* The task *
According to the text on the Internet Archive, Wikipedia and free sites, who uses the name "Ziggurat of Facts"?

* Extract *
On Wikipedia, the Internet Archive, and what MIT's Sanjay Sarma calls the Ziggurat of Facts.
Digitally today we gambol across the Internet like children let out early from school. We go about liking a post on Instagram, posting a video on YouTube, reading an article on Wikipedia, bumping to some new sounds on Spotify, and (for those of us who act our age) looking up a news story on CNN or googling a fact, the weather, or a sports score. Yet, while it seems as though we are roaming through the fields now gaily and freely, we are actually running across other people’s lawns, crossing the private railroad company’s trainyards and trestles, sprinting across endless box-store parking lots, one after another. And these owners are chasing us, just like in the movies—only they are running after us and capturing our data, filming us, in a way, as we all scramble across our rectangles, rather than trying to call the police or beat us some about the head.
And while it may seem at first glance that all of these platforms are the same—they appear free, or freely accessible, for the most part; they all appear to us on the same rectangle of screen and through the same audio speakers; their logos and iconography are all part of our common brand awareness now; they are all, to continue the metaphor, outside—they are not the same. If intellectual property—and copyrighted IP in particular—is something, at the end of days, we will ultimately be able to enjoy together, we should understand the mechanisms that facilitate our ability to share these materials today. Very few sites on the Internet are free as in “freedom”: nonprofit; noncommercial; ad-free; open to all at all times. The sites that are free, in this sense, are our digital parks now, our forests, our civic centers, our real public spaces, and they need our nurture. This includes platforms for the distribution of knowledge online—and also mechanisms for the collective and collaborative production of knowledge. And increasingly, the two go hand in glove.

* Data provided *
-0.0], [2.762, 2.762, -0.0], [0.0, -0.0, 3.903299], [2.762, 2.762, 3.903299], [2.764419, -0.000317, 1.95165], [-0.002419, 2.761683, 1.95165], [2.759581, 0.000317, 5.854949], [0.002419, 2.762317, 5.854949]]}}, {"material": "KTa₀.₅Nb₀.₅O₃", "is_an_ordered_model_of_an_alloy": true, "strains_along_the_cell_vectors_in_the_plane_percent": [-2.18, -2.18], "principal_strains_in_the_plane_percent": [-2.18, -2.18], "strain_along_the_growth_percent": 0.86, "mean_bonds_A": {"Ta–O": 1.972, "Nb–O": 1.974}, "mean_B_O_B_angles_degrees": {"in the plane": 179.9, "across the plane": 180.0}, "electronic_permittivity_r2scan": 5.23, "share_of_exact_exchange": 0.191, "orbitals_of_the_edges_r2scan": {"valence": {"O 2p": 0.999}, "conduction": {"Ta 5d": 0.428, "Nb 4d": 0.568}}, "gap_eV": {"r²SCAN": 2.3, "HSE06": 3.226, "dielectric-dependent hybrid": 3.461, "that hybrid with spin–orbit coupling": 3.378}, "structure_before_relaxing_A": {"symbols": ["O", "O", "O", "O", "O", "O", "O", "O", "O", "O", "O", "O", "Ta", "Nb", "Nb", "Ta", "K", "K", "K", "K"], "cell": [[5.524, 0.0, 0.0], [0.0, 5.524, 0.0], [0.0, 0.0, 8.092222]], "positions": [[1.2429, 1.5191, -0.202307], [4.0049, 1.2429, 0.202307], [1.5191, 4.2811, -0.202307], [4.2811, 4.0049, 0.202307], [0.276198, 0.0, 2.023055], [2.485802, 2.762, 2.023055], [1.2429, 1.5191, 4.248418], [4.0049, 1.2429, 3.843804], [1.5191, 4.2811, 4.248418], [4.2811, 4.0049, 3.843804], [-0.276198, 0.0, 6.069166], [3.038198, 2.762, 6.069166], [0.0, 0.0, 0.0], [2.762, 2.762, 0.0], [0.0, 0.0, 4.046111], [2.762, 2.762, 4.046111], [2.762, 0.0, 2.023055], [0.0, 2.762, 2.023055], [2.762, 0.0, 6.069166], [0.0, 2.762, 6.069166]]}, "structure_after_relaxing_A": {"symbols": ["O", "O", "O", "O", "O", "O", "O", "O", "O", "O", "O", "O", "Ta", "Nb", "Nb", "Ta", "K", "K", "K", "K"], "cell": [[5.524, 0.0, 0.0], [0.0, 5.524, 0.0], [0.000159, 0.0, 8.055068]], "positions": [[1.381514, 1.382633, 8.055112], [4.141329, 1.381298, -6.7e-05], [1.382831, 4.142702, 8.055135], [4.142646, 4.141367, -4.4e-05], [-2.8e-05, -3.6e-05, 2.007896], [2.762108, 2.761964, 2.019638], [1.379409, 1.380702, 4.027467], [4.143434, 1.379367, 4.027578], [1.380726, 4.144633, 4.02749], [4.144751, 4.143298, 4.027601], [5.524188, 3.6e-05, 6.047172], [2.762051, 2.762036, 6.03543], [0.0, -0.0, 0.0], [2.762, 2.762, 0.0], [8e-05, -0.0, 4.027534], [2.76208, 2.762, 4.027534], [2.762051, -1.1e-05, 2.01378], [2.8e-05, 2.761989, 2.013754], [2.762108, 1.1e-05, 6.041288], [0.000131, 2.762011, 6.041314]]}}], "superlattice": {"thicknesses_A": {"KTa₀.₅Nb₀.₅O₃": 22.2, "SrTiO₃": 25.4}, "atoms_held": [1, 3, 6, 8, 11, 14, 17, 20, 23, 26, 29, 31, 34, 36, 39, 42, 45, 48, 51, 53, 56, 59, 63, 66, 70, 73, 76, 79, 82, 85, 89, 92, 95, 98, 102, 105, 108, 111, 115, 118], "structure_before_relaxing_A": {"symbols": ["O", "O", "O", "O", "O", "O", "O", "O", "O", "O", "O", "O", "O", "O", "O", "O", "O", "O", "O", "O", "O", "O", "O", "O", "O", "O", "O", "O", "O", "O", "O", "O", "O", "Ta", "Ta", "Ta", "Nb", "Nb", "Nb", "Nb", "Nb", "Ta", "Ta", "Ta", "K", "K", "K", "K", "K", "K", "K", "K", "K", "K", "K", "O", "O", "O", "O", "O", "O", "O", "O", "O", "O", "O", "O", "O", "O", "O", "O", "O", "O", "O", "O", "O", "O", "O", "O", "O", "O", "O", "O", "O", "O", "O", "O", "O", "O", "O", "O", "O", "O", "O", "Ti", "Ti", "Ti", "Ti", "Ti", "Ti", "Ti", "Ti", "Ti", "Ti", "Ti", "Ti", "Ti", "Sr", "Sr", "Sr", "Sr", "Sr", "Sr", "Sr", "Sr", "Sr", "Sr", "Sr", "Sr", "Sr"], "cell": [[5.524, 0.0, 0.0], [0.0, 5.524, 0.0], [0.000437, 0.0, 47.52288]], "positions": [[1.381355, 1.382633, 4.4e-05], [1.381514, 1.382633, 8.055112], [1.381673, 1.382633, 16.11018], [4.141488, 1.381298, 8.055001], [4.141647, 1.381298, 16.110069], [1.382672, 4.142702, 6.7e-05], [1.382831, 4.142702, 8.055135], [1.38299, 4.142702, 16.110203], [4.142805, 4.141367, 8.055024], [4.142964, 4.141367, 16.110092], [5.523972, 5.523964, 2.007896], [0.000131, 5.523964, 10.062964], [0.00029, 5.523964, 18.118032], [2.762108, 2.761964, 2.019638], [2.762267, 2.761964, 10.074706], [2.762426, 2.761964, 18.129774], [1.379409, 1.380702, 4.027467], [1.379568, 1.380702, 12.082535], [1.379727, 1.380702, 20.137603], [4.143434, 1.379367, 4.027578], [4.143593, 1.379367, 12.082646], [4.143752, 1.379367, 20.137714], [1.380726, 4.144633, 4.02749], [1.380885, 4.144633, 12.082558], [1.381044, 4.144633, 20.137626], [4.144751, 4.143298, 4.027601], [4.14491, 4.143298, 12.082669], [4.145069, 4.143298, 20.137737], [0.000188, 3.6e-05, 6.047172], [0.000347, 3.6e-05, 14.10224], [2.762051, 2.762036, 6.03543], [2.76221, 2.762036, 14.090498], [2.762369, 2.762036, 22.145566], [-0.0, 0.0, 0.0], [0.000159, 0.0, 8.055068], [0.000318, 0.0, 16.110136], [2.762159, 2.762, 8.055068], [2.762318, 2.762, 16.110136], [8e-05, 0.0, 4.027534], [0.000239, 0.0, 12.082602], [0.000398, 0.0, 20.13767], [2.76208, 2.762, 4.027534], [2.762239, 2.762, 12.082602], [2.762398, 2.762, 20.13767], [2.762051, 5.523989, 2.01378], [2.76221, 5.523989, 10.068848], [2.762369, 5.523989, 18.123916], [2.8e-05, 2.761989, 2.013754], [0.000187, 2.761989, 10.068822], [0.000346, 2.761989, 18.12389], [2.762108, 1.1e-05, 6.041288], [2.762267, 1.1e-05, 14.096356], [0.000131, 2.762011, 6.041314], [0.00029, 2.762011, 14.096382], [0.000449, 2.762011, 22.15145], [1.380448, 1.382032, 24.014883], [1.380448, 1.382032, 31.821481], [1.380448, 1.382032, 39.628079], [4.142448, 1.379968, 24.19129], [4.142448, 1.379968, 31.997888], [4.142448, 1.379968, 39.804486], [4.142011, 1.379968, 0.088204], [1.382426, 4.144032, 24.014883], [1.382426, 4.144032, 31.821481], [1.382426, 4.144032, 39.628079], [4.144426, 4.141968, 24.19129], [4.144426, 4.141968, 31.997888], [4.144426, 4.141968, 39.804486], [4.143989, 4.141968, 0.088204], [0.124345, 0.000296, 26.054736], [0.124345, 0.000296, 33.861334], [0.124345, 0.000296, 41.667932], [2.638529, 2.762296, 26.054736], [2.638529, 2.762296, 33.861334], [2.638529, 2.762296, 41.667932], [1.380448, 1.382032, 28.094589], [1.380448, 1.382032, 35.901187], [1.380448, 1.382032, 43.707785], [4.142448, 1.379968, 27.918181], [4.142448, 1.379968, 35.724779], [4.142448, 1.379968, 43.531377], [1.382426, 4.144032, 28.094589], [1.382426, 4.144032, 35.901187], [1.382426, 4.144032, 43.707785], [4.144426, 4.141968, 27.918181], [4.144426, 4.141968, 35.724779], [4.144426, 4.141968, 43.531377], [5.400529, 5.523704, 22.151437], [5.400529, 5.523704, 29.958035], [5.400529, 5.523704, 37.764633], [5.400529, 5.523704, 45.571231], [2.886345, 2.761704, 29.958035], [2.886345, 2.761704, 37.764633], [2.886345, 2.761704, 45.571231], [0.000437, 0.0, 24.103086], [0.000437, 0.0, 31.909684], [0.000437, 0.0, 39.716282], [2.762437, 2.762, 24.103086], [2.762437, 2.762, 31.909684], [2.762437, 2.762, 39.716282], [2.762, 2.762, -0.0], [0.000437, 0.0, 28.006385], [0.000437, 0.0, 35.812983], [0.000437, 0.0, 43.619581], [2.762437, 2.762, 28.006385], [2.762437, 2.762, 35.812983], [2.762437, 2.762, 43.619581], [2.764856, 5.523683, 26.054736], [2.764856, 5.523683, 33.861334], [2.764856, 5.523683, 41.667932], [5.522018, 2.761683, 26.054736], [5.522018, 2.761683, 33.861334], [5.522018, 2.761683, 41.667932], [2.760018, 0.000317, 22.151437], [2.760018, 0.000317, 29.958035], [2.760018, 0.000317, 37.764633], [2.760018, 0.000317, 45.571231], [0.002856, 2.762317, 29.958035], [0.002856, 2.762317, 37.764633], [0.002856, 2.762317, 45.571231]]}, "structure_after_relaxing_A": {"symbols": ["O", "O", "O", "O", "O", "O", "O", "O", "O", "O", "O", "O", "O", "O", "O", "O", "O", "O", "O", "O", "O", "O", "O", "O", "O", "O", "O", "O", "O", "O", "O", "O", "O", "Ta", "Ta", "Ta", "Nb", "Nb", "Nb", "Nb", "Nb", "Ta", "Ta", "Ta", "K", "K", "K", "K", "K", "K", "K", "K", "K", "K", "K", "O", "O", "O", "O", "O", "O", "O", "O", "O", "O", "O", "O", "O", "O", "O", "O", "O", "O", "O", "O", "O", "O", "O", "O", "O", "O", "O", "O", "O", "O", "O", "O", "O", "O", "O", "O", "O", "O", "O", "Ti", "Ti", "Ti", "Ti", "Ti", "Ti", "Ti", "Ti", "Ti", "Ti", "Ti", "Ti", "Ti", "Sr", "Sr", "Sr", "Sr", "Sr", "Sr", "Sr", "Sr", "Sr", "Sr", "Sr", "Sr", "Sr"], "cell": [[5.524, 0.0, 0.0], [0.0, 5.524, 0.0], [0.000437, 0.0, 47.52288]], "positions": [[1.390291, 1.389331, -0.089551], [1.381514, 1.382633, 8.055112], [1.382991, 1.382344, 16.10562], [4.141488, 1.381298,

* Exercise response *
MIT's Sanjay Sarma